● **Text provided**:
Fashion

The House Of Pots: The Ceramicist Making Clay Provocative


Chelsea potter and artist Kate Braine opened her striking 18th-century townhouse last night for a preview of her June solo exhibition, Tendril is the Night, curated by Fru Tholstup. 300 fantastical pots, created over two decades, whose sculpted branches curl and twist along walls, shelves and surfaces, were unleashed in a The Day of the Triffids-style takeover of the elegant house.

Braine takes inspiration from the natural world, but these aren’t sea creatures, flora or plants you’ve seen before; she intends to shock with kaleidoscopic colour, ideas and design techniques. Vibrant “Red Poppy Glazed Pots” team clay with melted recycled miniature liquor bottles, cocktail goblets, sacks of broken windscreen car glass and Murano glass which gleams in bloody pools clashing against malachite-green walls. An assortment of “Veg and Vag” three-dimensional shapes lie provocatively along the panelled entrance hall. Menacing dark forest lagoon beings spread their multi-limb fringes from mantelpieces and lava alien flowers tantalise with droplets of glass beads like amber nectar nestling within their leaves which, in Braine’s world, is guaranteed to poison.

“All the things I was terrified of as a child, like the music of [i]Peter and the Wolf[/i,] have come out through my work” explains Braine. “I was in the tsunami in 2004, so these underwater sea monsters are born from my fear of water.”

The house makes a comfortable backdrop for female body parts and slashed pots because it has a heritage of experimentation and innovative design. During the 19th century it was the home and studio of the most important ceramicist of the arts and crafts movement, William De Morgan, who created complex lusters and deep glazes in designs of otherworldly fish and birds. However, subjects such as white shiny “Carmen Roller Creatures” never featured in his oeuvre of work. Braine rolls and curls the clay, like hair around a roller, before pinning it quickly at the optimum temperature to the body of the pot using bamboo chopsticks.

● **Prompt A**:
In the article on Kate Braine's exhibition, who curated Tendril is the Night?
● **Prompt B**:
From the article on Kate Braine's exhibition, list every material that the "Red Poppy Glazed Pots" combine with clay.

● **Information provided**:
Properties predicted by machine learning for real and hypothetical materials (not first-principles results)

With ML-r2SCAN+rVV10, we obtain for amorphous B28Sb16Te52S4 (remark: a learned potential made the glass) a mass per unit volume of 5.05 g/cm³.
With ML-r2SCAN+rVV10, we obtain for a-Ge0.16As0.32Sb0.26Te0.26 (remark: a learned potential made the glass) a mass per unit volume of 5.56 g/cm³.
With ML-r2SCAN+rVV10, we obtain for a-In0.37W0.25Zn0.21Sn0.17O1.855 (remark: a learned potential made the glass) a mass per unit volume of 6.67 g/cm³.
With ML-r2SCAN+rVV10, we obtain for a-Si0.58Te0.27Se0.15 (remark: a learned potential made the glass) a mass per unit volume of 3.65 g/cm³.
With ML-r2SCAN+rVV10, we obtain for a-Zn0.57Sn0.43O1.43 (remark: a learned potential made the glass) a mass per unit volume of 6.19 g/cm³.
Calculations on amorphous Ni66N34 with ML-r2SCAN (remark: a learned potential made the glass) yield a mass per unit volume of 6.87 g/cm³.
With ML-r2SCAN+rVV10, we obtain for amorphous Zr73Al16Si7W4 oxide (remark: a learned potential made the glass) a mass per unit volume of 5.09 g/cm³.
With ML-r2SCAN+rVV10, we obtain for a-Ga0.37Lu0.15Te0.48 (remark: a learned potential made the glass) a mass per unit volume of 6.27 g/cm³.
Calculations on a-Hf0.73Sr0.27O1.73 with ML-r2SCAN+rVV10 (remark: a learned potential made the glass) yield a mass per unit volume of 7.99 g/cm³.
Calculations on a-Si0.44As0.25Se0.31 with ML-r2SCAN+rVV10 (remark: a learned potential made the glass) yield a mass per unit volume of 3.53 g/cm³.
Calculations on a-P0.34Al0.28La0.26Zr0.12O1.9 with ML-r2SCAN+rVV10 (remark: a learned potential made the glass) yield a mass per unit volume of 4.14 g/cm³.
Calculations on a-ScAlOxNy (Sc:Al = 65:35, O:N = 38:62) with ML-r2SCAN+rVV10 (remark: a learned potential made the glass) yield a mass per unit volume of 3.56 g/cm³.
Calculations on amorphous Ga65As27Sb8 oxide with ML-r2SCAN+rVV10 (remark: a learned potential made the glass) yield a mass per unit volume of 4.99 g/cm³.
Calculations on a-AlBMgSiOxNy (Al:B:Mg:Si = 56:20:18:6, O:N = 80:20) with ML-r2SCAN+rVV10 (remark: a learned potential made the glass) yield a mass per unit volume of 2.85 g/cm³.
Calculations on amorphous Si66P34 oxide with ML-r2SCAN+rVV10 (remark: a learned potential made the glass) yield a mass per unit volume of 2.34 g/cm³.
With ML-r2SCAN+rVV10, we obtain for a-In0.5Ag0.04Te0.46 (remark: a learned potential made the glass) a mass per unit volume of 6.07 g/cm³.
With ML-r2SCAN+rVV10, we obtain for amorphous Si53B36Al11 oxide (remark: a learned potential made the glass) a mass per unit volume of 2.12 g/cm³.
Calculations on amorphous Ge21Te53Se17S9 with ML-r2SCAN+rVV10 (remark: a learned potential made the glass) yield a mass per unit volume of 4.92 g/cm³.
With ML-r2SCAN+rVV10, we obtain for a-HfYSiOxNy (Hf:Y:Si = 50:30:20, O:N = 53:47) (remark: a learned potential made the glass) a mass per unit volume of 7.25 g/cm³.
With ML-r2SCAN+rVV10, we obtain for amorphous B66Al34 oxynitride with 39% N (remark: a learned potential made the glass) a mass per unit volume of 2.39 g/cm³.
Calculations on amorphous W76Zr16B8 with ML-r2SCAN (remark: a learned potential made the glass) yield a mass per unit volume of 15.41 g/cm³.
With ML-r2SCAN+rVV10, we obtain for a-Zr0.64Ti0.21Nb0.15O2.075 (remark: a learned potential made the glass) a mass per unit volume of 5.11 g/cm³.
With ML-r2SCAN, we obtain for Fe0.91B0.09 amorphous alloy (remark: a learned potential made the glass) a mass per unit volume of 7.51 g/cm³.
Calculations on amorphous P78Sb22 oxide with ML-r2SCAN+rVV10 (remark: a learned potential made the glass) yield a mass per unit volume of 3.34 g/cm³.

● **Result A**:
Fru Tholstup

● **Result B**:
- Melted recycled miniature liquor bottles
- Cocktail goblets
- Sacks of broken windscreen car glass
- Murano glass